The joy that is VAT (Value Added Tax) has been a part of our lives since the UK government first introduced it in 1973. The standard rate of VAT is currently 20%, but there is also a reduced rate of 5% and a zero rate that can be applied to some items. Historically, VAT was seen as a tax on ‘luxury’ items with ‘essential items’ being classed as exempt, however there are a few items that may catch you out! We have compiled a list of the more ‘interesting’ exceptions to the rules:
Bakery products, like bread, biscuits and cakes, are classed as ‘essentials’ under UK VAT rules (I think we can all agree with that!) and are zero-rated. However, biscuits that are covered in chocolate (whether wholly or just partly) are classed as confectionary and are, therefore, deemed as a standard rated ‘luxury item’. Some odd examples of this rule:
- Gingerbread men – if they have chocolate drops for eyes they can be classed as Zero rated, but if there is chocolate anywhere else on their person, they must be standard rated!
- Chocolate covered shortbread is subject to the standard rate of VAT, but if you add a layer of caramel and make it a Millionaires Shortbread it’s not!
Children’s Car Seats
With these being an essential safety feature being required by law, you would be forgiven for thinking they would be tax exempt. However, they are in fact subject to a reduced rate of 5% VAT. This applies to items like safety seats, booster seats, booster cushions and carrycots with restraint straps that may be part of a travel system.

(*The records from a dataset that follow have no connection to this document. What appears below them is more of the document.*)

Relaxed structures: amorphous SiO2/HfO2 with an oxide layer of 50% Ba and 50% Ge

Each slab has the added oxide between SiO2 below and HfO2 above. Learned potentials melted, quenched and relaxed it. DFT then relaxed only its middle, for up to 12 steps.

A slab (Ba4Ge4Hf24O108Si24), relaxed in r2SCAN:
164
Lattice="10.5 0 0 0 10.5 0 0 0 29" pbc="T T F"
O 4.816 9.271 5.027
O 5.303 1.534 5.153
O 2.946 6.941 5.25
O 7.318 10.379 5.238
O 1.127 8.597 5.341
O 5.71 4.229 5.454
Si 5.718 0.02 5.6
O 1.994 0.681 5.67
O 5.503 6.865 5.734
Si 4.252 7.87 5.742
O 0.053 6.23 5.817
Si 1.434 7.113 5.936
O 9.991 10.393 5.944
Si 5.011 2.874 6.035
O 3.381 3.003 6.001
O 7.854 5.862 5.952
O 0.699 2.908 6.11
Si 8.499 0.38 6.25
O 8.59 2.023 6.227
Si 6.28 5.552 6.241
Si 1.025 9.971 6.169
Si 2.096 2.129 6.426
Si 9.253 5.872 6.785
Si 9.8 2.844 6.957
O 5.594 0.103 7.223
O 3.852 8.416 7.209
O 9.397 4.352 7.323
O 5.571 2.79 7.579
O 1.685 7.072 7.555
O 1.512 9.627 7.699
O 8.112 10.235 7.693
O 6.005 5.307 7.842
O 2.183 1.842 8.03
O 9.069 6.907 8.048
Si 2.499 8.381 8.091
O 10.091 1.973 8.294
Si 6.66 10.375 8.405
Si 5.738 3.947 8.718
Si 0.952 1.967 9.15
O 6.282 8.993 9.14
O 6.431 1.02 9.513
O 7.073 3.485 9.608
Si 9.179 7.625 9.554
O 3.012 8.32 9.596
O 9.439 9.255 9.592
O 4.462 3.708 9.653
O 0.822 0.632 10.088
O 0.899 3.264 10.128
O 0.013 7.092 10.345
O 8.807 1.327 10.438
Si 7.339 2.039 10.384
O 7.783 7.327 10.352
Si 9.801 0.041 10.528
O 3.618 5.771 10.606
Si 6.58 8.443 10.657
Si 3.595 7.349 10.79
Si 4.033 4.296 11.094
O 5.077 7.84 11.128
Ba 3.26 0.175 11.622
O 2.804 3.455 11.699
Si 1.201 3.774 11.668
Si 0.84 6.934 11.74
O 6.975 9.514 11.72
O 2.357 7.595 11.809
O 6.869 2.174 11.915
O 0.97 5.348 11.916
O 9.982 10.059 12.031
O 5.186 4.127 12.191
Si 5.7 2.733 12.922
O 0.503 2.997 12.858
O 0.154 7.718 12.976
O 4.658 1.546 13.171
Si 0.263 9.371 13.286
O 1.731 9.967 13.425
O 8.845 4.405 13.856
Ba 6.97 10.165 14.16
O 6.344 3.141 14.345
Ge 10.213 3.383 14.46
O 9.781 9.479 14.562
O 9.76 1.726 14.72
O 6.432 6.064 14.653
Ge 7.298 4.561 14.768
O 4.933 8.83 15.199
Ba 3.321 0.415 15.585
O 0.614 4.18 15.688
Ba 9.696 6.678 15.674
Ge 9.869 0.342 15.804
Hf 5.82 7.389 16.157
O 8.239 0.261 16.316
O 7.551 8.18 16.341
O 7.917 4.545 16.354
O 0.921 10.498 16.476
O 5.539 5.955 17.733
O 10.177 7.934 17.722
O 2.75 2.843 17.809
O 6.198 0.529 17.89
O 9.694 2.781 17.91
O 2.593 5.362 17.985
O 9.751 5.36 18.042
Hf 7.651 9.657 18.01
O 2.981 0.037 18.095
O 6.145 3.295 18.113
O 2.762 8.157 18.074
O 5.628 8.557 18.059
Hf 0.935 4.034 18.151
Hf 8.08 4.037 18.293
Hf 0.962 9.35 18.342
Hf 4.331 4.16 18.38
O 9.618 10.369 18.358
Ge 4.121 9.227 18.809
O 7.866 7.895 19.262
Hf 9.675 6.83 19.429
Hf 2.696 1.541 19.505
Hf 9.674 1.465 19.541
Hf 6.19 1.62 19.52
Hf 6.084 6.87 19.517
Hf 2.555 6.687 19.551
O 0.963 2.648 19.657
O 7.981 2.63 19.78
O 4.36 2.665 19.803
O 7.764 5.417 19.834
O 0.91 5.321 19.928
O 0.899 7.91 19.884
O 1.033 0.146 19.953
O 4.473 0.068 19.997
O 7.746 0.121 19.961
O 4.39 5.357 19.988
O 4.301 7.885 20.033
O 2.641 1.263 21.628
O 6.137 1.259 21.63
O 9.641 1.258 21.635
O 2.643 6.512 21.636
O 6.138 6.509 21.639
O 9.638 6.508 21.639
O 2.635 3.986 21.831
O 6.137 3.985 21.83
O 9.642 3.982 21.83
O 2.637 9.237 21.834
O 6.139 9.231 21.829
O 9.638 9.233 21.826
Hf 0.888 5.097 22.123
Hf 4.387 5.099 22.124
Hf 7.89 5.098 22.121
Hf 0.887 10.349 22.115
Hf 4.39 10.346 22.117
Hf 7.888 10.347 22.116
Hf 2.638 2.51 23.216
Hf 6.136 2.511 23.214
Hf 9.639 2.512 23.217
Hf 2.638 7.762 23.22
Hf 6.139 7.76 23.221
Hf 9.639 7.765 23.218
O 0.896 1.216 23.589
O 4.39 1.216 23.588
O 7.881 1.22 23.586
O 0.886 3.656 23.649
O 4.384 3.656 23.644
O 7.89 3.659 23.641
O 0.894 6.469 23.593
O 4.389 6.466 23.598
O 7.89 6.468 23.594
O 0.884 8.909 23.643
O 4.39 8.906 23.642
O 7.889 8.91 23.642

A slab (Ba4Ge4Hf24O108Si24), relaxed in r2SCAN:
164
Lattice="10.5 0 0 0 10.5 0 0 0 29" pbc="T T F"
O 3.835 1.949 5.099
O 5.42 7.312 5.098
O 4.566 9.791 5.181
O 4.214 4.76 5.346
O 7.179 9.641 5.259
O 2.009 0.063 5.533
O 2.869 7.014 5.637
O 0.617 8.298 5.59
O 9.753 10.49 5.591
Si 3.579 0.453 5.742
O 0.619 5.64 5.725
Si 5.799 8.831 5.664
Si 4.319 6.324 5.841
O 7.817 1.751 5.948
Si 3.627 3.347 5.945
Si 8.202 0.136 6.071
O 2.006 3.444 6.123
Si 0.658 9.84 6.087
O 9.778 3.491 6.233
Si 1.352 7.005 6.185
Si 0.667 4.243 6.555
Si 8.435 2.931 6.933
O 3.978 0.544 7.32
O 4.425 3.103 7.341
O 5.976 8.555 7.257
O 4.625 6.351 7.444
O 7.401 4.099 7.456
O 0.725 9.852 7.696
O 8.092 10.269 7.666
O 1.272 7.04 7.819
Si 4.677 1.736 8.179
O 0.771 4.534 8.154
O 8.822 2.155 8.3
Si 5.634 7.336 8.27
O 6.238 1.427 8.503
Si 7.788 0.97 8.714
O 6.863 6.361 8.72
Si 7.121 4.752 8.914
Si 1.004 5.946 8.962
O 2.453 9.048 9.341
Si 1.117 9.974 9.28
O 3.92 1.843 9.579
O 4.889 7.869 9.604
O 8.506 4.604 9.676
O 10.155 6.443 9.668
O 6.132 3.947 9.918
O 10.243 9.487 9.991
O 7.968 0.359 10.187
O 1.479 0.752 10.25
O 2.058 5.944 10.204
Si 3.709 8.76 10.293
Si 9.333 5.496 10.679
O 4.472 10.07 10.83
Si 4.303 1.181 10.999
Si 9.241 10.284 10.99
O 5.654 1.852 11.548
Si 6.41 3.317 11.465
O 3.146 7.882 11.54
O 10.208 4.506 11.59
O 8.537 6.576 11.616
O 7.975 2.976 11.746
Si 2.043 6.637 11.71
O 9.924 1.043 11.762
Si 1.466 1.09 11.922
O 3.123 1.487 12.042
O 0.573 7.321 12.086
O 8.878 9.132 12.058
Ge 9.713 2.923 12.296
Si 9.506 7.673 12.36
O 5.694 4.307 12.487
O 0.992 2.539 12.555
Ba 5.277 6.748 12.79
O 2.631 5.763 12.897
O 1.504 10.265 12.916
O 9.248 7.508 13.942
Ba 3.693 3.205 13.999
O 9.371 3.302 14.008
O 4.185 9.326 14.207
O 7.49 5.637 14.401
Ge 2.463 9.734 14.384
O 6.649 8.05 14.703
Ge 8.036 4.022 14.877
Si 7.963 7.129 14.891
O 6.583 3.028 15.005
Ba 0.928 5.942 15.108
O 1.502 8.479 15.089
O 2.325 0.655 15.46
O 7.378 0.313 15.715
Hf 5.566 9.479 15.773
O 2.752 4.415 15.951
O 4.955 0.958 16.055
Ba 10.063 10.157 16.126
Ge 6.546 1.754 16.24
O 8.64 7.32 16.31
O 8.785 4.249 16.411
O 3.991 9.121 16.976
Hf 3.156 0.867 17.343
O 4.263 2.676 17.676
O 1.411 6.222 17.747
O 6.504 9.09 17.654
O 1.776 2.375 17.785
O 6.927 2.557 17.771
Hf 2.999 4.246 17.874
O 6.706 5.935 17.949
O 3.958 6.127 17.882
O 1.757 9.7 17.942
Hf 2.827 7.838 18.129
Hf 7.954 7.699 18.183
Hf 8.09 4.416 18.305
O 9.52 8.829 18.429
O 9.969 0.885 18.749
O 4.359 0.59 19.033
O 9.05 6.18 18.95
O 9.836 3.923 19.118
Hf 0.579 2.362 19.388
Hf 5.513 2.457 19.377
Hf 0.435 5.841 19.434
Hf 5.322 6.066 19.417
Hf 5.618 9.59 19.462
Hf 0.444 9.736 19.461
O 4.438 4.259 19.563
O 4.254 7.967 19.555
O 1.745 4.289 19.804
O 1.459 7.744 19.845
O 6.925 4.086 19.92
O 6.846 7.78 19.937
O 6.726 0.748 19.962
O 1.706 0.777 20.046
O 0.436 2.489 21.576
O 5.681 2.505 21.575
O 0.44 5.992 21.577
O 5.684 5.995 21.575
O 0.433 9.498 21.57
O 5.683 9.492 21.567
O 2.96 2.499 21.774
O 8.21 2.498 21.769
O 2.963 5.996 21.77
O 8.215 5.993 21.764
O 2.96 9.498 21.763
O 8.207 9.494 21.774
Hf 1.845 0.747 22.056
Hf 7.097 0.747 22.056
Hf 1.847 4.247 22.062
Hf 7.094 4.247 22.059
Hf 1.847 7.747 22.054
Hf 7.096 7.742 22.056
Hf 4.431 2.498 23.16
Hf 9.681 2.494 23.158
Hf 4.432 5.997 23.16
Hf 9.68 5.993 23.157
Hf 4.431 9.496 23.151
Hf 9.683 9.494 23.155
O 0.474 0.742 23.53
O 5.723 0.748 23.523
O 0.474 4.242 23.532
O 5.725 4.25 23.534
O 0.474 7.749 23.524
O 5.724 7.747 23.527
O 3.284 0.745 23.582
O 8.534 0.747 23.583
O 8.533 4.247 23.586
O 3.283 4.25 23.591
O 8.534 7.74 23.583
O 3.284 7.75 23.581

A slab (Ba4Ge4Hf24O108Si24), relaxed in r2SCAN:
164
Lattice="10.5 0 0 0 10.5 0 0 0 29" pbc="T T F"
O 3.696 0.195 5.038
O 1.957 2.213 5.076
O 0.95 10.071 5.125
O 6.264 9.827 5.239
O 7.103 7.134 5.412
O 8.821 9.131 5.421
Si 2.177 0.62 5.499
O 6.562 4.452 5.506
O 9.173 5.46 5.502
O 1.336 4.87 5.593
O 0.394 7.495 5.753
Si 5.102 0.3 5.895
Si 2.313 3.588 5.942
O 3.919 3.954 5.851
Si 7.601 5.665 5.949
Si 7.304 8.705 5.867
Si 10.387 9.056 5.909
O 5.554 1.892 6.015
Si 0.138 5.901 6.103
Si 5.445 3.518 6.309
O 2.238 0.575 7.107
O 4.855 10.169 7.379
O 2.057 3.175 7.49
O 6.982 8.707 7.48
O 10.259 9.547 7.452
O 7.612 5.646 7.571
O 0.058 5.784 7.718
O 5.776 3.847 7.899
Si 1.889 1.726 8.175
Si 5.565 8.991 8.245
O 4.657 7.613 8.284
O 0.335 1.472 8.571
Si 6.919 4.729 8.703
Si 10.296 10.442 8.781
O 2.067 7.15 8.971
O 8.731 0.628 9.1
O 7.891 3.438 9.163
Si 0.684 6.266 9.155
O 2.794 1.514 9.463
Si 3.6 7.272 9.516
O 5.718 9.691 9.688
O 9.963 7.121 9.801
Si 8.389 2.036 9.898
O 6.52 5.688 9.9
O 0.109 9.582 10.119
O 1.156 5.088 10.211
O 3.998 5.822 10.156
O 9.777 2.512 10.637
O 3.725 8.457 10.664
Si 5.328 5.22 10.892
Si 9.84 8.328 10.885
Si 4.783 9.685 11.009
Si 2.803 1.64 11.058
O 7.287 1.645 11.06
O 5.388 3.628 11.114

Frozen foods are zero-rated, but ice cream, ice lollies, sorbets, etc., are standard rated! The HMRC explains this by saying that this is because they are designed to be eaten whilst frozen. Only foods that have to be cooked or fully thawed before being consumed can fall under the zero-rated category.
Cold takeaway foods and drinks are zero-rated, but hot takeaway food and drinks are classed as standard rated. Hot takeaways have VAT applied if the food is hot at the time it is provided and one or more of the following tests are satisfied:
- It has been heated for the purposes of enabling it to be consumed hot
- It has been heated to order
- It has been kept hot after heating
- It is served to the customer in packaging that retains heat or has been specifically designed for hot food
- It is advertised / marketed in a way that indicates that it is supplied hot
So warm sausage rolls that have been cooked and are in the process of cooling down are zero-rated, but a toasted sandwich would be standard rated. Confused yet?
The best of the rest:
- Goods that are stolen from a shop are notsubject to VAT, but stolen cash is…
- Sales of counterfeit goods aresubject to VAT, but counterfeit cash isn’t…
- Orange squash and poodle food are classed as ‘luxuries’ and are standard rated, but caviar and Labrador food aren’t and so are zero-rated!
- Ferrets are considered pets under VAT ruling, but rabbits are not
- Physical publications, newspapers, books, magazines, etc. are exempt from VAT – but eBooks aren’t
- Potato snacks are subject to standard rated VAT, but maize and corn-based alternatives are not!
- Nuts sold with their shells on, like pistachios, are zero-rated. However, once they have been de-shelled, they are subject to the standard rate of VAT!